Grace Hase and Harriet Blair Rowan, Bay Area News Group on

Published in Political News

SAN JOSE, Calif. — Mystery, sniping and challenged ballots — all swirl around the extraordinary recount in the Congressional District 16 race as it drags into its third week.

Who will emerge the victor — if anyone — between Assemblymember Evan Low and Santa Clara County Supervisor Joe Simitian who are in a dead heat for second place?

There may be no hanging chads in this ballot counting, but the much awaited outcome is still very much unknown.

On April 15, Santa Clara and San Mateo counties began the ambitious task of recounting the more than 182,000 votes cast in the March primary race to replace retiring U.S. Rep. Anna Eshoo, D-Calif. Since then, nearly 175,000 ballots have been pulled out of storage boxes and rescanned by machines. As of Friday afternoon, Low had a one vote lead on Simitian.

The political veterans ended the primary with 30,249 votes each behind former San Jose Mayor Sam Liccardo. While there was no trigger for an automatic recount in this race to break the stunning tie, Jonathan Padilla, a 2020 and 2024 Biden delegate and former Liccardo staffer requested it and has been paying for it through a super PAC called Count the Vote.

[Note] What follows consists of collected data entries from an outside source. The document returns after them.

EAM (force field) gives NiPtCo₂Fe₂ [P4mm] ((001) biaxial strain, ε_∥ = +2.4%, ε_⊥ = 0) a strain energy E_s of 16.55 meV/atom and an average in-plane stress (σ_xx + σ_yy)/2 (tensile > 0) of 9.008 GPa.

PET-OMAD-S (machine-learned potential) gives Zn₃Ag [P6̄m2] (+1.2% (0001) biaxial strain) a strain energy E_s of 1.760 meV/atom and an average in-plane stress (σ_xx + σ_yy)/2 (tensile > 0) of 1.578 GPa.

Tersoff (force field) predicts that 10H-SiC [P3m1] (+2% uniaxial strain along [1-100]) has a strain energy E_s of 5.586 meV/atom and a tension-positive uniaxial stress of 9.089 GPa.

CHGNet 0.3.0 (machine-learned potential) predicts that Au₅Ca [F4̄3m] ((111) biaxial strain, ε_∥ = -3%, ε_⊥ = 0) has a strain energy E_s of 26.17 meV/atom and an average in-plane stress (σ_xx + σ_yy)/2 (tensile > 0) of -7.651 GPa.

MACE-MPA-0+D3(BJ) (machine-learned potential) gives Ti₃SrBa₂O₉ [Pm] (-2.4% (001) biaxial strain) a strain energy E_s of 10.71 meV/atom and an average in-plane stress (σ_xx + σ_yy)/2 (tensile > 0) of -5.986 GPa.

RPBE predicts that MgSiNSb [P3m1] (uniaxial [0001] strain of -2%) has a strain energy E_s of 2.618 meV/atom and a tension-positive uniaxial stress of -2.047 GPa.

CHGNet 0.3.0 (machine-learned potential) predicts that Zn₄Cd₃MgO₈ [P3m1] (+0.75% (0001) biaxial strain) has a strain energy E_s of 0.688 meV/atom and an average in-plane stress (σ_xx + σ_yy)/2 (tensile > 0) of 0.977 GPa.

WC predicts that Mg₂ScSe₃F [P6̄m2] (+1.5% (0001) biaxial strain) has a strain energy E_s of 4.413 meV/atom and an average in-plane stress (σ_xx + σ_yy)/2 (tensile > 0) of 2.483 GPa.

In Santa Clara County — where more than three-quarters of the vote was cast — the counting has slowed to a trickle in recent days. By Tuesday afternoon, the seventh day of the recount, the county had counted 175 of 199 precincts. The next day, only nine new precincts were reported and on Thursday only three were added. Friday saw even fewer precincts with just two being added to the total tally.

 

The slowdown has frustrated Padilla’s attorney, Matthew Alvarez of Rutan and Tucker, who told The Mercury News that the remaining precincts have been taking so long because county workers “are struggling to find all the ballots that they need to be counting.”

“It’s their incompetence that’s costing us money,” Alvarez said, referring to the $12,000 a day they’re spending on the recount in Santa Clara County. “It’s their inability to keep track of ballots by precinct and make sure the same amount of ballots are counted in the original count as the recount that is making this last longer and keeping the prices up.”

Santa Clara County Registrar of Voters spokesperson Michael Borja disagreed with the claim that ballots had been misplaced. He said that when ballots arrive, they are organized into precincts, but since not all ballots come in together there are separate boxes for each precinct.

“One complete precinct could be spread out in different boxes,” he said of why it’s taking some time. “We’re tracking down all the precinct batches and making them whole.”